Exercise prompt: Go to the line below containing "When Ti2O(PO4)2·2H2O [P-1]" and print exactly from there through the line containing "When Ca3P2F [C2/c]", both included. Print nothing else.

[Saved entries]
>>>>

DFT results

When orthorhombic Li2AgZnF8 [Cmmm, #65] is calculated with HSE06 hybrid DFT, the computed minimum direct band gap is 1.24 eV.
We ran HSE06 hybrid DFT on MgAl2TiO6 [R3] and found that its computed minimum direct band gap is 5.30 eV and its computed electronic band gap Eg with SOC included is 5.23 eV.
We ran HSE06 hybrid DFT on monoclinic GaZrF5 [C2/c, #15] and found that its computed minimum direct band gap is 4.56 eV and its computed electronic band gap Eg with SOC included is 4.55 eV.
When C12H6Cl2N4O5 [P-1] is calculated with HSE06 hybrid DFT, the computed minimum direct band gap is 3.07 eV and the computed electronic band gap Eg with SOC included is 3.04 eV.
When Ti2O(PO4)2·2H2O [P-1] is calculated with HSE06 hybrid DFT, the computed minimum direct band gap is 4.51 eV and the computed electronic band gap Eg with SOC included is 4.51 eV.
When trigonal NaLiCeF6 [P-31c, #163] is calculated with HSE06 hybrid DFT, the computed minimum direct band gap is 5.33 eV, the computed electronic band gap Eg with SOC included is 5.20 eV and the computed minimum vertical band gap in the presence of SOC is 5.20 eV.
When Ca3P2F [C2/c] is calculated with HSE06 hybrid DFT, the computed minimum direct band gap is 2.17 eV and the computed electronic band gap Eg with SOC included is 1.95 eV.
We ran GW (G0W0@r2SCAN) on monoclinic Al2Si2O7 [C2/c, #15] and found that its computed minimum direct band gap is 8.87 eV, its Z factor at the valence band edge is 0.82 and its renormalisation factor Z at the conduction-band minimum is 0.87.
We ran r2SCAN+rVV10 on rhombohedral K3Pm3NpS8 [R-3m, #166] (remark: 4f levels left out) and found that its computed minimum direct band gap is 1.10 eV and its computed electronic band gap Eg with SOC included is 1.27 eV.
When orthorhombic Li2BeCl4 [Pnma, #62] is calculated with HSE06 hybrid DFT, the computed minimum direct band gap is 7.82 eV and the computed electronic band gap Eg with SOC included is 7.81 eV.
When KAlP [C2/m] is calculated with HSE06 hybrid DFT, the computed minimum direct band gap is 1.83 eV and the computed electronic band gap Eg with SOC included is 1.11 eV.
We ran r2SCAN+U on trigonal HgZnNiF6 [P-31c, #163] and found that its computed minimum direct band gap is 2.55 eV and its computed electronic band gap Eg with SOC included is 2.45 eV.
We ran HSE06 hybrid DFT on monoclinic Li3LaI6 [C2, #5] and found that its computed minimum direct band gap is 4.12 eV, its computed electronic band gap Eg with SOC included is 3.70 eV and its computed minimum vertical band gap in the presence of SOC is 3.96 eV.
We ran HSE06 hybrid DFT on trigonal NaTlAg2Te2 [P-3m1, #164] and found that its computed minimum direct band gap is 1.07 eV, its computed electronic band gap Eg with SOC included is 0.77 eV and its computed minimum vertical band gap in the presence of SOC is 0.77 eV.
When cubic CaCd3O4 [Pm-3m, #221] is calculated with HSE06 hybrid DFT, the computed minimum direct band gap is 2.42 eV and the computed electronic band gap Eg with SOC included is 1.21 eV.
When monoclinic RbCuFe(PO4)2 [P21/c, #14] is calculated with HSE06 hybrid DFT, the computed minimum direct band gap is 3.85 eV.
beta-Ag2Te (space group P21/c) was studied in r2SCAN meta-GGA, where its cell length a equals 7.995 Å, its unit-cell edge length b equals 4.499 Å, its c equals 9.052 Å, its volumetric mass density equals 8.246 g/cm³, its mean nearest-neighbour distance equals 2.864 Å and its β (conventional cell) equals 121.9 °. Measurements on Ag2Te (P21/c) find a = 8.162, b = 4.467, c = 8.973 Å (monoclinic beta phase, P21/c setting, on the paper's own axes) and a density of 8.405 g/cm³ (hessite, III, monoclinic, 298 K, X-ray density).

Computed values

| Compound | System | Method | d(N_ads–Ir_surf), shortest [Å] | d(N–H) in the adsorbate [Å] |
|---|---|---|---|---|
| NH$_3$ on the (111) surface of iridium precovered with 7.8 fluorine atoms per nm² | 1.03 nm² cell | rev-vdW-DF2 | 2.09 | 1.03 |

Simulation summary

orthorhombic Ta3Ge4Si2 [C222], (001) facet, 6.7 Å film
functional: DFT-PBEsol
surface energy per unit area: 2.04 J m⁻²

hexagonal TaNbC2 [P-6m2], P_{C}, 25% P
functional: DFT-PBE
a: 3.150 Å
unit-cell edge length c: 5.787 Å
avg. dopant–NN distance (6 neighbors): 2.618 Å
relative change in volume per atom: 10.68 %

trigonal germanium disulfide [P3221], (10-10) facet, 11.5 Å film
functional: DFT-PBE
E_vac − E_CBM: 4.32 eV

rhombohedral AgCuAl [R3m], (11-20) facet, 4.3 Å film
functional: DFT-PBE
surface energy per unit area: 1.13 J m⁻²

rhombohedral ZnTlGaO4 [R3m], Cl_{O} (next to 1 Ga), 1 in 16
functional: PBE+D4
remark: doubtful: it includes the strain energy of another functional's geometry
substitution energy E_sub: 2.15 eV

rhombohedral AuCu3O2 [R-3m], (0001) facet, 11.6 Å film
functional: DFT-PBEsol
surface energy per unit area: 0.50 J m⁻²

Pb3S2Se [I4/mmm], (110) surface, 9.1 Å film
functional: DFT-PBE
average distance from each atom to its closest neighbor: 2.943 Å
z_max − z_min of the slab's atomic positions: 6.138 Å
shortest interatomic distance: 2.881 Å

AlIn7O12 [P1]
functional: MACE-MPA-0+D3(BJ) (machine-learned potential)
volume per atom: 12.0 Å^3/atom

Mg6AsP3 [R-3m]
functional: PW91
remark: doubtful: the cell and its end members may not have kept one structure
ΔE_mix vs. Pn-3m Mg3P2 and Pn-3m Mg3As2: 1.071 meV/atom

zinc-blende ZnSe [F-43m], In substituting for Zn, 1 in 16
functional: MACE-MPA-0 (machine-learned potential)
substitution energy E_sub: 0.77 eV

LT-TiPtGe, (110) facet, 10.5 Å film
functional: DFT-PBEsol
surface energy per unit area: 2.16 J m⁻²

hexagonal ThRhAl [P-62m], Zn_{Al}, 16.7% Zn
functional: DFT-r2SCAN
D(E) averaged from about 0.4 eV below to about 0.4 eV above EF: 0.644 states/eV per atom

Bi2Se [P-3m1], Fe substituting for Bi (site 3 of 4), 12.5% Fe
functional: vdW-DF
D(E) averaged from about 0.4 eV below to about 0.4 eV above EF: 0.628 states/eV per atom
spin polarization near the Fermi level: -25.39 %
net spin magnetisation per cell: 2.521 μB
highest spin magnetic moment among all atomic sites: 2.516 μB

HfSnSSe3 [P3m1], As substituting for Se (site 1 of 3), 1 in 12
functional: MACE-MPA-0+D3(BJ) (machine-learned potential)
substitution energy E_sub: 1.80 eV

monoclinic aluminum tantalate [C2/m], (001) facet, 18.4 Å film
functional: DFT-PBEsol
VBM depth below vacuum: 6.91 eV

orthorhombic PdSn, (100) facet, 12.3 Å film
functional: SCAN
remark: doubtful: it includes the strain energy of another functional's geometry
surface energy per unit area: 1.34 J m⁻²

orthorhombic SiCO4 [C2221]
functional: DFT-PBEsol
lowest optical phonon frequency at Γ (imaginary shown as negative): 109.4 cm^-1

tetragonal InGaSe2 [P4/mmm], (110) facet, 11.5 Å film
functional: DFT-PBE
D(E) averaged from about 0.2 eV below to about 0.2 eV above EF: 0.401 states/eV per atom

tetragonal TiNbCuAl5 [P4/mmm], Ta_{Nb}, 1 in 4
functional: DFT-r2SCAN
substitution energy E_sub: 0.35 eV

rhombohedral MgCd4Se5 [R3m]
functional: PET-OMat-S (machine-learned potential)
c44: 13.50 GPa
isotropic Poisson ratio (VRH): 0.345
polycrystalline P-wave velocity: 3.641 km s⁻¹
shear sound speed (polycrystalline): 1.770 km s⁻¹
elastic-constant Debye temperature TD: 192.1 K

triclinic KLi4TaO5 [P-1]
functional: MACE-MPA-0 (machine-learned potential)
Voigt–Reuss–Hill shear modulus: 40.32 GPa
E_VRH: 99.37 GPa
highest zone-center phonon frequency of the computed cell: 777.9 cm^-1
isotropic Poisson ratio (VRH): 0.232
polycrystalline P-wave velocity: 5.175 km s⁻¹
shear sound speed (polycrystalline): 3.057 km s⁻¹

rhombohedral La4ZrSi2O12 [R-3]
functional: MACE-MPA-0 (machine-learned potential)
volume per atom: 12.0 Å^3/atom

NiCuAl [P3m1], (11-20) surface, 5.3 Å film
functional: MACE-MPA-0 (machine-learned potential)
surface energy per unit area: 1.45 J m⁻²

cubic Nb6CdIn [Pm-3]
functional: vdW-DF-C09
volume per atom: 18.2 Å^3/atom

<<<<

Solved exercise:
When Ti2O(PO4)2·2H2O [P-1] is calculated with HSE06 hybrid DFT, the computed minimum direct band gap is 4.51 eV and the computed electronic band gap Eg with SOC included is 4.51 eV.
When trigonal NaLiCeF6 [P-31c, #163] is calculated with HSE06 hybrid DFT, the computed minimum direct band gap is 5.33 eV, the computed electronic band gap Eg with SOC included is 5.20 eV and the computed minimum vertical band gap in the presence of SOC is 5.20 eV.
When Ca3P2F [C2/c] is calculated with HSE06 hybrid DFT, the computed minimum direct band gap is 2.17 eV and the computed electronic band gap Eg with SOC included is 1.95 eV.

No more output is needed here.